Turkish defense firm looks to add new suppliers to meet increasing orders

Published 25.02.2019 00:06

One of Turkey's leading defense contractors is seeing increasing overseas and domestic orders. With this renewed interest, Nurol Makina is looking for more domestic partners to produce various pieces of equipment for its armored vehicles.

Nurol Makina officials had bilateral talks with 40 companies, which are members of the Defense and Aviation Cluster (OSSA) of the Middle East Industry and Trade Center (OSTİM).

OSSA has been operating since 2008 to increase the share of domestic production in supplying the needs of the defense and aerospace sectors. It also has small and medium-sized enterprises (SMEs) operating in these industries to be competitive in the international market.

Particularly in the fields of defense and homeland security, Nurol Makina continues its domestic and overseas activities and plays an important role in meeting the needs of the Turkish Armed Forces (TSK) and the General Directorate of Security.

As the number of 4x4 armored combat vehicles in the security forces' inventory increases, the number of countries preferring the company's vehicles, such as the Ejder Yalçın, Yörük and Ejder TOMA, is on the rise as well.

The share of exports to Africa, Middle Eastern and Central Asian countries in Nurol Makina's turnover has increased 11-fold since 2012, standing at 75 percent last year.

Nurol Makina Planning and Supply Manager Tüzün Süsveren told Anadolu Agency (AA) that the vehicles they produce are in high demand at home and abroad, pointing out that the performance of armored vehicles has paved the way for new orders.

"Our teams are returning with a new order from almost every test they take part in.
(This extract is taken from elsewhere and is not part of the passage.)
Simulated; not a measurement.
{"formula": "Ta2Ni21B6", "space_group": "Fm-3m", "property": "relaxed structure and formation energy", "method": {"name": "r²SCAN", "program": "dft", "known_error": "On alloys and other crystals with few anions or none in our tests, it missed measured formation enthalpies by 0.05 eV per atom and volumes by 1.5% on average. Its competing phases and elements may have used one too. Put on one zero, their energies agreed within 0.13 meV per atom in nine of ten, but about one magnetic run in fifty ended in another state."}, "notes": ["A learned potential took the relaxation's first steps, and DFT finished it. No distortion of lower symmetry was looked for, except any that an order of spins or orbitals brings, so the crystal may be unstable against one.", "The values with spin–orbit coupling rest on a further run, with no atom moved. All the others leave it out.", "The hull is built from a list of measured and predicted phases of these elements, in the same method. Most of those were relaxed by a learned potential and then loosely by DFT, which in a few left the potential's cell as it was.", "In our tests the cohesive energies of 22 transition metals missed by 0.4 eV per atom on average, and a compound carries its elements' errors in proportion.", "The states at the Fermi level are averaged over about 0.1 eV.", "A label such as Ni1 counts that element's sites, in the structure's order.", "The formation energy is relative to bcc Ta, ferromagnetic fcc Ni and α-rhombohedral B.", "Our list of phases has no other structure of this formula, so none was compared."], "structure": {"cell": {"a": 10.424}, "sites": [["Ta", "8c", 0.25, 0.25, 0.25], ["Ni", "4a", 0, 0, 0], ["Ni", "32f", 0.3841, 0.3841, 0.3841], ["Ni", "48h", 0, 0.1703, 0.1703], ["B", "24e", 0.2679, 0, 0]], "relaxed_in": "r²SCAN", "before_relaxation": {"source": "a calculated one from the Materials Project", "space_group": "Fm-3m", "cell": {"a": 10.423}, "sites": [["Ta", "8c", 0.25, 0.25, 0.25], ["Ni", "4a", 0, 0, 0], ["Ni", "32f", 0.3842, 0.3842, 0.3842], ["Ni", "48h", 0, 0.1703, 0.1703], ["B", "24e", 0.268, 0, 0]]}}, "values": {"formation_energy_eV_per_atom": -0.324, "energy_above_hull_meV_per_atom": 0, "cohesive_energy_eV_per_atom": 5.52, "band_gap_eV": 0.0, "states_at_fermi_level_per_eV_per_atom": 0.64, "unenhanced_sommerfeld_coefficient_mJ_per_K2_per_mol_of_atoms": 1.5, "density_g_per_cm3": 9.73, "volume_Å3_per_atom": 9.77, "magnetic_order": "none", "formation_energy_with_spin_orbit_eV_per_atom": -0.325, "band_gap_with_spin_orbit_eV": 0.0, "states_at_fermi_level_with_spin_orbit_per_eV_per_atom": 0.63, "dimensions_of_bonding": 3, "is_polar": false, "nearest_neighbours_Å": {"Ni–B": 2.05, "Ni–Ni": 2.35, "Ta–Ni": 2.42}, "neighbours": {"Ta": "16 Ni (4 at 2.42 and 12 at 2.86 Å)", "Ni1": "12 Ni at 2.51 Å and 6 B at 2.79 Å", "Ni2": "3 B at 2.09 Å, 9 Ni (3 at 2.42 and 6 at 2.60 Å) and 1 Ta at 2.42 Å", "Ni3": "2 B at 2.05 Å (150° apart), 10 Ni (1 at 2.35, 5 at 2.51 and 4 at 2.60 Å) and 2 Ta at 2.86 Å", "B": "9 Ni (4 at 2.05, 4 at 2.09 and 1 at 2.79 Å) [BNi₈ square antiprism]"}, "lowest_mixture_of_other_formulas": [{"formula": "Ta3Ni20B6", "space_group": "Fm-3m", "share_of_atoms": 0.667, "formation_energy_eV_per_atom": -0.379, "structure_is_from": "the Materials Project"}, {"formula": "Ni3B", "space_group": "Pnma", "share_of_atoms": 0.276, "formation_energy_eV_per_atom": -0.241, "structure_is_from": "the Materials Project"}, {"formula": "Ni", "share_of_atoms": 0.058}], "energy_above_that_mixture_meV_per_atom": -5}, "notes_on_the_results": {"notes": ["The relaxed crystal is itself among the listed phases, one from the Materials Project, and the Materials Project or the COD lists a sample in its space group.", "No lower state came from starting with parallel or opposed spins."]}, "run_times": {"relaxation_and_ground_state": ["The learned potential PET-OMat, first guess at the structure, which DFT may not use (29 atoms): 7 s on 4 vCPUs (AMD EPYC).", "r²SCAN single point, 6 runs (29 atoms): from 13 s (128 k-points, light settings) to 60 s (5×5×5 k-mesh, spin-polarised, light settings) on 4 vCPUs (AMD EPYC), summing to 3.1 min.", "r²SCAN single point, 3 runs: from 13 s (29 atoms, 7×7×7 k-mesh) to 60 s (58 atoms, 64 k-points, spin-polarised, light settings) on 16 vCPUs (AMD EPYC), summing to 2.0 min.", "r²SCAN relaxation (29 atoms, 5×5×5 k-mesh, 5 steps): 9 s on 16 vCPUs (AMD EPYC).", "r²SCAN single point with band energies (29 atoms, 6×6×6 k-mesh, bands at 47 k-points): 15 s on 16 vCPUs (AMD EPYC).", "r²SCAN single point with density of states (29 atoms, 4×4×4 k-mesh, 8×8×8 k-mesh for the density of states): 16 s on 16 vCPUs (AMD EPYC).", "r²SCAN+SOC single point with density of states (29 atoms, 4×4×4 k-mesh, 8×8×8 k-mesh for the density of states): 40 s on 16 vCPUs (AMD EPYC).", "Together these used 66 vCPU-minutes."]}}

We believe that we must support the domestic industry to meet this demand," Süsveren said.

The Turkish defense industry has gone through a profound transformation over the last 16 years to domestically manufacture a series of military platforms, reaching up to 65 percent in domestic defense products as opposed to just 20 percent in early 2000. Turkish defense firms also sell major land, air and marine platforms to foreign militaries.

"Turkey's dependency on imported military hardware has been reduced from 80 percent to some 35 percent over the last 16 years," President Recep Tayyip Erdoğan had previously said.

Moreover, as a result of accelerating efforts, the defense industry's exports recorded a 17 percent rise compared to 2017 and surpassed the target of $2 billion last year, hitting a record high level of $2.04 billion.

The U.S. was the top export market for the aviation and defense industry sectors with $726.7 million, up 5 percent from a year earlier. It was followed by Germany with exports worth $226.1 million, an 8 percent increase compared to 2017.

Suggesting that they need to find new suppliers for their new projects, especially in the second half of this year, he said they need new companies to do electrical, electronics, cabling, dashboard, cutting, twisting, welding and painting work in this regard.

Noting that countries want to include vehicles they have ordered in their security forces inventories in a very short time, Süsveren said they need very fast suppliers to catch up with the demand and high quality is a must at the same time.

"We also monitor the vehicles we have supplied after delivery, and our after-sales teams work very effectively," he continued. "We want to minimize the after-sales workload with high quality vehicles. In terms of cost, we take orders under very competitive conditions as well. Under these conditions, we are open to all companies who can contribute in terms of quality, delivery performance and cost."

Süsveren added they are planning on giving additional work to the auxiliary industry in the coming period.